Band Review: Great Big Sea

Great Big Sea is a Canadian folk-rock band hailing from Newfoundland, and they are best known for performing their own interpretations of traditional Newfoundland folk songs. The band also performs original material, as well as folk-rock covers of popular songs (such as R.E.M.’s “It’s The End Of The World As We Know It (And I Feel Fine)” and Slade’s “Run Runaway”).

Great Big Sea was founded by Alan Doyle, Sean McCann, Darrell Power, and Bob Hallett. In 2003, Darrel Power retired from the band to spend more time with his family. When they play together, the band members’ talents and abilities bring about some great folk-rock that can enjoyed by pop rock listeners as well as folk-rock fans.

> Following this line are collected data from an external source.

Relaxed structures from a DFT study of the reaction O-H* + ZrCp(NMe2)3 → O-Zr(C5H5)(NMe2)2* + HNMe2 (first ligand exchange) on hydroxylated monoclinic HfO2(001), with 7.6 bridging OH per nm²

They can include metastable forms and reference structures, such as a clean host or a free molecule. Learned potentials proposed many of the starting structures, and made any amorphous part.

A slab (C9H32Hf32N2O72Zr), relaxed in r2SCAN+rVV10 with the first 36 atoms held:
148
Lattice="10.179 0 0 0 10.3684 0 0 0 30" pbc="T T F"
H 3.292 1.962 6
H 8.381 1.962 6.001
H 3.289 7.146 6
H 8.379 7.145 6
O 3.831 1.323 6.473
O 8.92 1.323 6.473
O 3.829 6.508 6.472
O 8.919 6.507 6.472
H 0.565 0.193 6.641
H 5.654 0.192 6.641
H 0.564 5.377 6.64
H 5.653 5.374 6.643
O 4.339 3.886 6.775
O 9.429 3.885 6.775
O 4.34 9.069 6.774
O 9.429 9.069 6.774
O 1.188 0.791 7.1
O 6.277 0.791 7.099
O 1.187 5.975 7.099
O 6.276 5.973 7.1
Hf 2.993 4.966 7.691
Hf 8.083 4.966 7.691
Hf 2.994 10.15 7.691
Hf 8.083 10.15 7.691
Hf 5.069 2.405 7.925
Hf 10.159 2.406 7.925
Hf 5.069 7.59 7.924
Hf 10.158 7.59 7.924
O 1.733 3.438 8.218
O 6.823 3.437 8.218
O 1.733 8.621 8.218
O 6.823 8.621 8.218
O 3.591 1.225 9.029
O 8.681 1.225 9.029
O 3.591 6.409 9.028
O 8.681 6.409 9.028
O 4.031 3.888 9.318
O 9.127 3.887 9.309
O 4.035 9.072 9.308
O 9.124 9.072 9.307
O 5.904 1.644 9.834
O 0.809 1.653 9.838
O 0.816 6.832 9.837
O 5.899 6.828 9.839
Hf 2.458 2.777 10.21
Hf 7.554 2.77 10.198
Hf 2.466 7.958 10.203
Hf 7.553 7.953 10.196
Hf 4.698 0.219 10.653
Hf 9.786 0.218 10.651
Hf 4.695 5.4 10.66
Hf 9.805 5.395 10.655
O 6.384 4.258 10.939
O 6.386 9.448 10.936
O 1.307 9.459 10.925
O 1.314 4.266 10.957
O 3.126 1.329 11.6
O 8.214 1.326 11.595
O 3.124 6.509 11.617
O 8.227 6.507 11.586
O 3.625 3.839 11.903
O 8.714 3.837 11.865
O 3.625 9.011 11.867
O 8.704 9.024 11.86
O 0.358 0.901 12.532
O 5.436 0.894 12.542
O 0.367 6.075 12.537
O 5.443 6.072 12.54
Hf 7.137 4.935 12.808
Hf 7.132 10.125 12.809
Hf 2.069 10.151 12.796
Hf 2.081 4.961 12.859
Hf 9.366 7.572 13.239
Hf 4.283 2.404 13.301
Hf 9.379 2.405 13.262
Hf 4.279 7.565 13.285
O 0.884 3.497 13.611
O 5.961 3.479 13.618
O 0.864 8.69 13.567
O 5.953 8.662 13.604
O 7.792 6.459 14.133
O 2.701 1.286 14.182
O 7.794 1.273 14.159
O 2.706 6.482 14.233
O 8.258 3.937 14.415
O 3.178 9.15 14.405
O 8.266 9.12 14.424
O 3.204 3.99 14.504
O 10.072 6.954 15.216
O 4.987 1.735 15.292
O 10.058 1.801 15.262
O 4.987 6.939 15.3
Hf 6.762 2.74 15.534
Hf 1.679 2.764 15.524
Hf 6.776 7.923 15.516
Hf 1.641 7.996 15.453
Hf 8.829 0.224 15.749
Hf 8.841 5.39 15.746
Hf 3.722 0.174 15.815
Hf 3.768 5.432 15.978
O 0.49 9.661 16.227
O 0.475 4.413 16.31
O 5.581 4.353 16.309
O 5.576 9.571 16.29
H 6.197 10.244 16.645
H 1.128 10.316 16.601
O 2.337 1.262 16.715
O 7.482 1.273 16.727
H 1.081 5.066 16.72
O 7.481 6.433 16.652
H 6.199 4.967 16.756
O 2.23 6.508 16.767
O 2.879 8.953 16.937
O 8.063 8.989 16.914
O 2.858 3.798 17.006
O 8.019 3.835 16.976
H 8.585 3.185 17.399
H 3.352 3.15 17.513
H 9.844 7.472 17.884
H 7.871 8.979 17.854
H 4.01 0.454 18.332
H 5.951 7.321 18.372
N 4.28 6.019 18.499
Zr 2.848 7.719 18.537
H 6.374 5.62 18.592
C 0.265 7.472 18.784
C 5.652 6.397 18.864
H 5.639 0.127 18.989
H 4.629 4.005 19.082
H 0.703 5.32 19.14
C 4.558 0.049 19.189
H 2.938 4.533 19.218
H 0.431 9.652 19.215
C 3.97 4.85 19.334
C 0.806 6.351 19.449
C 0.655 8.632 19.494
N 4.128 9.076 19.486
H 5.744 6.545 19.946
H 4.337 0.732 20.025
H 4.149 5.077 20.395
C 1.52 6.815 20.579
C 1.421 8.224 20.609
C 4.572 8.708 20.815
H 5.669 8.704 20.896
H 4.232 7.703 21.088
H 2.043 6.198 21.296
H 1.865 8.879 21.342
H 4.191 9.403 21.581

A slab (C9H32Hf32N2O72Zr), relaxed in r2SCAN+rVV10 with the first 36 atoms held:
148
Lattice="10.179 0 0 0 10.3684 0 0 0 30" pbc="T T F"
H 3.292 1.962 6
H 8.381 1.962 6.001
H 3.289 7.146 6
H 8.379 7.145 6
O 3.831 1.323 6.473
O 8.92 1.324 6.473
O 3.829 6.508 6.472
O 8.919 6.507 6.472
H 0.565 0.193 6.641
H 5.654 0.192 6.641
H 0.564 5.377 6.64
H 5.653 5.374 6.643
O 4.339 3.886 6.775
O 9.429 3.885 6.775
O 4.34 9.07 6.774
O 9.429 9.07 6.774
O 1.188 0.791 7.1
O 6.277 0.791 7.099
O 1.187 5.975 7.099
O 6.276 5.973 7.1
Hf 2.993 4.966 7.691
Hf 8.083 4.966 7.691
Hf 2.994 10.15 7.691
Hf 8.083 10.15 7.691
Hf 5.069 2.406 7.925
Hf 10.158 2.406 7.924
Hf 5.069 7.59 7.924
Hf 10.158 7.59 7.924
O 1.733 3.438 8.218
O 6.823 3.437 8.218
O 1.733 8.621 8.218
O 6.823 8.621 8.218
O 3.591 1.225 9.029
O 8.681 1.225 9.029
O 3.592 6.409 9.028
O 8.681 6.409 9.028
O 4.035 3.886 9.305
O 9.124 3.888 9.303
O 4.036 9.07 9.318
O 9.123 9.073 9.32
O 5.909 1.634 9.831
O 0.809 1.651 9.849
O 0.811 6.837 9.84
O 5.905 6.826 9.825
Hf 2.467 2.77 10.198
Hf 7.556 2.766 10.194
Hf 2.456 7.967 10.209
Hf 7.548 7.956 10.204
Hf 4.692 5.406 10.646
Hf 9.786 5.402 10.647
Hf 4.712 0.211 10.661
Hf 9.803 0.211 10.669
O 1.295 4.263 10.933
O 6.379 4.255 10.93
O 6.394 9.435 10.969
O 1.315 9.461 10.952
O 3.138 1.32 11.596
O 8.22 1.322 11.61
O 3.12 6.515 11.598
O 8.217 6.512 11.583
O 8.705 3.828 11.847
O 3.611 3.835 11.86
O 3.628 9.03 11.897
O 8.719 9.024 11.897
O 5.467 0.903 12.534
O 0.338 6.065 12.541
O 5.454 6.108 12.505
O 0.35 0.871 12.575
Hf 2.04 4.939 12.807
Hf 7.14 4.958 12.783
Hf 7.163 10.137 12.849
Hf 2.082 10.139 12.87
Hf 4.252 2.37 13.252
Hf 9.358 2.397 13.255
Hf 4.267 7.579 13.268
Hf 9.397 7.601 13.28
O 0.844 3.486 13.609
O 5.92 3.519 13.613
O 0.94 8.62 13.583
O 5.952 8.691 13.638
O 7.821 6.462 14.136
O 2.688 1.307 14.16
O 7.794 1.302 14.204
O 2.705 6.452 14.163
O 3.153 3.936 14.407
O 8.247 3.955 14.371
O 3.236 9.152 14.523
O 8.287 9.156 14.487
O 4.964 1.75 15.232
O 5.009 6.839 15.198
O 10.009 1.82 15.326
O 10.098 6.948 15.283
Hf 6.727 2.753 15.445
Hf 1.678 2.704 15.51
Hf 1.724 7.927 15.524
Hf 6.709 7.912 15.484
Hf 8.847 5.387 15.727
Hf 3.746 5.34 15.765
Hf 8.886 0.242 15.905
Hf 3.877 0.197 16.029
O 0.524 9.587 16.144
O 0.49 4.387 16.319
O 5.594 4.395 16.32
O 5.571 9.33 16.493
H 1.151 10.274 16.515
H 6.24 5.07 16.646
O 2.237 1.155 16.65
O 7.199 1.15 16.683
H 1.115 5.024 16.728
O 2.417 6.411 16.714
O 7.462 6.392 16.679
O 8.05 3.745 16.883
O 2.961 3.723 16.958
O 7.98 8.874 16.972
H 8.794 3.177 17.108
O 2.871 8.945 17.084
H 3.547 3.062 17.34
H 3.428 8.243 17.434
H 8.527 8.203 17.39
H 5.731 2.854 17.983
N 4.688 0.97 18.225
Zr 6.643 10.134 18.179
N 9 0.417 18.305
H 10.01 8.912 18.495
H 10.167 2.181 18.631
C 5.471 2.098 18.723
H 8.404 2.419 18.682
H 5.945 7.014 18.694
H 0.844 10.32 18.707
C 9.206 1.728 18.927
C 10.02 9.922 18.904
H 2.952 10.301 18.856
H 2.858 1.672 19.027
C 3.527 0.813 19.126
H 6.461 1.796 19.176
C 6.151 7.86 19.334
H 8.361 7.744 19.539
H 4.973 2.595 19.559
H 4.153 8.749 19.702
C 7.438 8.256 19.762
C 5.219 8.775 19.853
H 9.234 1.644 20.025
H 9.911 9.851 19.995
H 3.823 0.736 20.177
C 7.303 9.415 20.552
C 5.933 9.744 20.603
H 8.101 9.963 21.029
H 5.512 0.206 21.147

A slab (C9H32Hf32N2O72Zr), relaxed in r2SCAN+rVV10 with the first 36 atoms held:
148
Lattice="10.179 0 0 0 10.3684 0 0 0 30" pbc="T T F"
H 3.292 1.962 6
H 8.381 1.962 6.001
H 3.289 7.146 6
H 8.379 7.145 6
O 3.831 1.323 6.473
O 8.92 1.323 6.473
O 3.829 6.508 6.472
O 8.919 6.507 6.472
H 0.565 0.193 6.641
H 5.654 0.192 6.641
H 0.564 5.377 6.64
H 5.653 5.374 6.643
O 4.339 3.886 6.775
O 9.429 3.885 6.775
O 4.34 9.069 6.774
O 9.429 9.069 6.774
O 1.188 0.791 7.1
O 6.277 0.791 7.099
O 1.187 5.975 7.099
O 6.276 5.973 7.1
Hf 2.993 4.966 7.691
Hf 8.083 4.966 7.691
Hf 2.994 10.15 7.691
Hf 8.083 10.15 7.691
Hf 5.069 2.405 7.925
Hf 10.159 2.406 7.925
Hf 5.069 7.59 7.924
Hf 10.158 7.59 7.924
O 1.733 3.438 8.218
O 6.823 3.437 8.218
O 1.733 8.621 8.218
O 6.823 8.621 8.218
O 3.591 1.225 9.029
O 8.681 1.225 9.029
O 3.591 6.409 9.028
O 8.681 6.409 9.028
O 4.035 3.886 9.307
O 9.123 3.888 9.306
O 4.037 9.07 9.313
O 9.12 9.074 9.319
O 5.91 1.635 9.832
O 0.809 1.651 9.845
O 0.812 6.835 9.84
O 5.902 6.828 9.83
Hf 2.467 2.769 10.199
Hf 7.555 2.77 10.199
Hf 2.461 7.961 10.202
Hf 7.546 7.958 10.205
Hf 4.695 5.402 10.648
Hf 4.712 0.211 10.661
Hf 9.792 0.216 10.662
Hf 9.786 5.403 10.651
O 1.298 4.262 10.935
O 6.387 4.263 10.932
O 1.307 9.46 10.936
O 6.388 9.429 10.979
O 3.136 1.322 11.598
O 8.216 1.325 11.612
O 3.125 6.511 11.593
O 8.218 6.515 11.587
O 3.618 3.836 11.865
O 8.713 3.829 11.858
O 3.623 9.023 11.878
O 8.711 9.029 11.895
O 5.466 0.904 12.529
O 0.336 6.061 12.548
O 5.457 6.102 12.52
O 0.349 0.88 12.559
Hf 2.04 4.931 12.809
Hf 7.147 4.953 12.799
Hf 2.056 10.128 12.832
Hf 7.172 10.155 12.855
Hf 4.27 2.376 13.257
Hf 9.375 2.405 13.273
Hf 4.277 7.577 13.257
Hf 9.369 7.595 13.28
O 0.874 3.471 13.615
O 5.945 3.496 13.596
O 0.904 8.63 13.575
O 5.925 8.74 13.671
O 7.79 6.476 14.144
O 2.706 1.264 14.173
O 7.818 1.314 14.214
O 2.712 6.444 14.151
O 3.171 3.926 14.423
O 8.26 3.96 14.389
O 3.197 9.116 14.45
O 8.277 9.171 14.487
O 4.996 1.732 15.224
O 4.969 6.935 15.243
O 10.075 1.796 15.332
O 10.08 6.953 15.28
Hf 1.717 2.711 15.543
Hf 6.741 2.753 15.478
Hf 1.701 7.907 15.509
Hf 6.679 8.002 15.534
Hf 8.821 5.406 15.741
Hf 3.837 0.129 15.838
Hf 3.743 5.371 15.763
Hf 8.904 0.25 15.923
O 5.605 4.452 16.22
O 0.558 9.583 16.166
O 0.476 4.387 16.296
H 6.235 5.119 16.588
O 5.562 9.52 16.571
O 2.464 1.24 16.72
O 7.286 1.193 16.718
H 1.094 5.006 16.736
O 2.4 6.441 16.707
O 7.437 6.445 16.667
H 1.151 10.165 16.686
O 8.023 3.799 16.913
O 2.926 3.818 16.974
O 8.02 8.905 16.963
O 2.887 8.972 17.019
H 8.709 3.223 17.264
H 8.555 8.213 17.361
H 3.451 8.296 17.405
H 3.407 3.182 17.51
H 5.149 2.291 17.634
N 9.097 0.367 18.345
Zr 6.781 10.21 18.345
H 5.979 7.065 18.375
H 10.048 8.833 18.531
H 0.118 2.122 18.58
C 5.425 2.614 18.642
H 5.988 3.552 18.555
H 8.519 2.36 18.746
H 0.926 10.206 18.801
C 9.35 1.685 18.939
C 10.082 9.837 18.954
C 6.136 7.814 19.135
H 4.482 2.845 19.17
N 6.15 1.582 19.335
H 8.314 7.615 19.513
H 4.116 8.713 19.457
C 7.381 8.116 19.719
C 5.168 8.674 19.701
H 9.437 1.617 20.033
H 9.93 9.752 20.039
H 6.947 3.026 20.639
C 6.427 2.056 20.674
C 7.182 9.155 20.664
C 5.811 9.475 20.664
H 7.063 1.369 21.228
H 5.504 2.217 21.256
H 7.944 9.593 21.292
H 5.331 10.23 21.263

As of this writing, Great Big Sea has released thirteen albums: Great Big Sea, Up, Play, Rant & Roar, Turn, Road Rage (a live album), Sea of No Cares, Something Beautiful, Great Big DVD & CD (another live album), The Hard & The Easy, Courage & Patience & Grit (a third live album), Fortune’s Favour and Safe Upon the Shore.

One of the most poignant songs on Great Big Sea’s self-titled album is “Someday Soon.” This song is about politicians and all the promises they make, and points out examples of how these promises are going unfulfilled. The chorus of the song lists off some of these promises, and the final line has the speaker hoping that these promises will be fulfilled “someday soon.”

Great Big Sea’s 1995 album, Up, features the cover of Slade’s “Run Runaway.” Another notable song on this album is “The Chemical Worker’s Song (Process Man),” which talks about a man working in the coal mines and how the men who work in the coal mines are affected by their occupation. There’s also “Mari-Mac,” a traditional song which is sung really fast.

1997’s Play has the cover of R.E.M. on it, as well as “The Night Pat Murphy Died” (a funny song about an Irish wake). Another highlight is “Ordinary Day“; the song opens with the S.O.S. signal, and then the song itself talks about how it’s just an ordinary day.

1999’s Turn featured “Consequence Free.” Another highlight is the title song to 2002’s Sea Of No Cares, and I like “The Mermaid” from 2005’s The Hard and the Easy.

Overall, I feel the band’s albums from the 1990s are their strongest material. It’s not that the other albums are bad, I just don’t feel they’re quite as strong.